A Real-World Test Rolling Out Without Breaking a Sweat

Let’s put it to the test during a real CI/CD deployment. We’ll deploy a backend service, scale the deployment, and immediately update the image:

kubectl scale deploy/backend --replicas=6
kubectl set image deploy/backend backend=backend:v2
kubectl rollout status deploy/backend -w

Before eBPF: Seeing the endpoints (ENDPOINT SLOW-DRIVER) fluctuate wildly during the rollout. This often coincided with a spike in latency. It felt like the network was struggling to keep up. Engineers often had to intervene or wait it out.
After eBPF: This was a night-and-day difference. The endpoint updates completed almost instantly (sub-second).
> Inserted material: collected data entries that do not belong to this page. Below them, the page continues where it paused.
Relaxed point defects in NiHf2S4 (C2/m)

Each is one defect in a periodic cell, named by the atoms that it adds and removes. Nearby atoms may have rearranged, and its site needn't be the most stable one. Unless it was free, the lattice is the bulk crystal's, which may come from another functional.

One interstitial H atom (HHf16Ni8S32, charge +1), loosely relaxed in r2SCAN:
57
Lattice="6.2744 -7.2487 -5.7954 -6.2744 -7.2487 5.7954 -6.3021 -7.2487 -5.8257" pbc="T T T"
S 0.996 -12.717 -10.151
S -4.198 -18.121 -7.263
S -4.293 -14.495 -7.253
S -4.22 -10.86 -7.27
S -1.074 -9.099 -7.293
S -1.143 -12.594 -7.208
S 1.985 -10.863 -7.24
Ni -2.151 -14.49 -6.73
H -1.31 -11.817 -6.04
Ni -4.184 -18.13 -4.961
Ni -4.176 -10.864 -4.948
Ni 2.132 -7.244 -4.947
S -5.228 -16.239 -4.412
S -2.117 -14.49 -4.403
S -5.249 -12.719 -4.382
S 1.042 -12.642 -4.369
S -2.026 -10.898 -4.439
S 1.043 -9.101 -4.37
S -5.251 -9.02 -4.379
S -2.128 -7.254 -4.394
S 4.258 -7.214 -4.379
Hf -6.23 -18.043 -3.047
Hf -6.265 -10.889 -2.983
Hf 0.024 -7.255 -2.991
Hf -3.148 -16.36 -2.929
Hf -6.347 -14.481 -2.87
Hf -3.159 -12.633 -2.913
Hf -3.145 -9.113 -2.91
Hf 3.133 -8.993 -2.92
Hf -6.292 -7.318 -2.896
Hf 3.069 -5.483 -2.93
Hf -3.161 -5.363 -2.926
Hf -0.024 -10.881 -2.829
Hf -0.076 -3.619 -2.848
S -10.561 -14.493 -1.454
S -4.193 -14.498 -1.457
S -1.06 -12.729 -1.467
S -7.354 -12.648 -1.475
S -7.352 -9.096 -1.481
S -1.058 -9.023 -1.469
S -4.193 -7.258 -1.456
S -1.074 -5.475 -1.471
S -4.275 -10.873 -1.433
Ni -8.429 -14.503 -0.912
Ni -2.143 -10.873 -0.92
Ni -2.159 -3.621 -0.897
Ni -4.157 -7.247 0.852
S -5.256 -12.65 1.419
S -8.32 -10.874 1.374
S -2.107 -10.879 1.416
S -5.241 -9.101 1.424
S -2.024 -7.242 1.388
S -2.1 -3.618 1.416
Hf -6.238 -7.252 2.81
Hf -3.147 -8.991 2.872
Hf -3.136 -5.498 2.881
S -7.345 -9.017 4.331

One interstitial H atom (HHf16Ni8S32, charge -1), loosely relaxed in r2SCAN:
57
Lattice="6.2744 -7.2487 -5.7954 -6.2744 -7.2487 5.7954 -6.3021 -7.2487 -5.8257" pbc="T T T"
S 1.111 -12.739 -10.149
Hf -3.133 -12.744 -8.704
Hf -0.045 -14.492 -8.637
S -4.222 -18.112 -7.273
S -4.297 -14.472 -7.256
S -1.041 -12.64 -7.258
S -4.231 -10.882 -7.268
S 2.043 -10.914 -7.253
S -1.072 -9.118 -7.274
Ni -2.144 -14.491 -6.696
Ni -4.207 -18.087 -4.975
Ni -4.18 -10.883 -4.938
Ni 2.167 -7.259 -4.932
S -5.261 -16.248 -4.359
S -2.124 -14.465 -4.38
S 1.034 -12.639 -4.361
S -2.05 -10.882 -4.396
S -5.256 -9.033 -4.361
S -2.18 -7.394 -4.426
S 4.29 -7.25 -4.382
S -5.248 -12.73 -4.344
S 1.002 -9.038 -4.326
H -1.111 -5.401 -3.545
Hf -6.212 -18.137 -3.006
Hf -6.264 -10.873 -2.986
Hf -0.06 -7.073 -3.021
Hf -2.966 -5.386 -2.962
Hf -3.157 -16.371 -2.898
Hf -3.155 -12.622 -2.897
Hf -3.17 -9.135 -2.88
Hf 3.112 -8.971 -2.896
Hf -0.136 -3.768 -2.89
Hf -6.352 -14.5 -2.839
Hf -0.077 -10.847 -2.84
S -1.052 -12.724 -1.458
S -7.369 -12.644 -1.463
S -7.351 -9.093 -1.478
S -1.066 -9.007 -1.467
S -4.157 -7.221 -1.451
S -10.574 -14.497 -1.447
S -4.194 -14.486 -1.436
S -4.288 -10.88 -1.409
S -0.989 -5.555 -1.181
Ni -8.44 -14.513 -0.923
Ni -2.149 -10.884 -0.879
Ni -2.093 -3.687 -0.93
Ni -4.151 -7.243 0.872
S -8.348 -10.675 1.309
S -5.092 -12.602 1.389
S -2.072 -10.868 1.431
S -2.027 -7.257 1.426
S -2.119 -3.608 1.435
S -5.24 -9.117 1.453
Hf -6.243 -7.255 2.803
Hf -3.155 -9.018 2.899
Hf -3.154 -5.499 2.886
S -7.315 -9.057 4.306

One interstitial H atom (HHf16Ni8S32, atomic moments summing to 0.9 μB), loosely relaxed in r2SCAN:
57
Lattice="6.2744 -7.2487 -5.7954 -6.2744 -7.2487 5.7954 -6.3021 -7.2487 -5.8257" pbc="T T T"
H -0.08 -14.508 -10.524
Hf -0.045 -14.497 -8.676
S -4.197 -18.118 -7.277
S -4.294 -14.498 -7.255
S -1.07 -12.649 -7.291
S -4.197 -10.878 -7.277
S -1.078 -9.106 -7.283
S 2.003 -10.878 -7.238
Ni -2.175 -14.498 -6.726
Ni -4.132 -18.075 -4.96
Ni -4.132 -10.922 -4.96
Ni 2.072 -7.249 -4.952
S -5.214 -19.923 -4.406
S -5.245 -16.254 -4.384
S -2.114 -14.498 -4.401
S -5.245 -12.742 -4.384
S 1.043 -12.647 -4.372
S -2.013 -10.888 -4.419
S -5.214 -9.074 -4.407
S 1.033 -9.115 -4.371
S -2.112 -7.249 -4.403
S 4.198 -7.25 -4.423
Hf -6.245 -18.118 -3.011
Hf -6.245 -10.879 -3.011
Hf 0.039 -7.25 -2.991
Hf -3.15 -16.369 -2.927
Hf -6.355 -14.498 -2.865
Hf -3.15 -12.628 -2.927
Hf -3.143 -9.129 -2.938
Hf 3.139 -8.994 -2.921
Hf 3.139 -5.505 -2.921
Hf -3.144 -5.37 -2.938
Hf -0.052 -10.877 -2.845
Hf -0.053 -3.621 -2.845
S -10.564 -14.498 -1.453
S -4.2 -14.498 -1.467
S -1.059 -12.731 -1.465
S -7.353 -12.641 -1.488
S -7.344 -9.098 -1.496
S -1.058 -9.024 -1.474
S -4.176 -7.25 -1.47
S -1.059 -5.475 -1.474
S -4.271 -10.869 -1.443
Ni -8.432 -14.498 -0.918
Ni -2.142 -10.877 -0.903
Ni -2.143 -3.621 -0.903
Ni -4.152 -7.249 0.849
S -5.241 -12.633 1.424
S -8.288 -10.859 1.376
S -2.1 -10.871 1.411
S -5.231 -9.101 1.424
S -2.023 -7.249 1.39
S -2.1 -3.627 1.411
Hf -6.234 -7.249 2.802
Hf -3.139 -9 2.88
Hf -3.139 -5.499 2.88
S -7.334 -9.017 4.331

The latency stayed consistently low throughout the process. No CPU spikes related to kube-proxy were observed. Using cilium monitor and checking Hubble flows became our new debugging tools – fast, reliable, and easy to understand. Goodbye, iptables debugging nightmares!

Conclusion

Switching to Cilium with its eBPF dataplane can be a game-changer for kube-proxy performance issues. The reduction in iptables complexity was massive, leading to significant CPU savings and dramatically improved application latency, especially noticeable during periods of churn like deployments and scaling. The observability provided by Hubble was also a huge bonus. It wasn't just a theoretical improvement; it was a tangible transformation in how our cluster handles network traffic. It felt like swapping out a clunky, inefficient engine for a smooth, powerful, and modern one.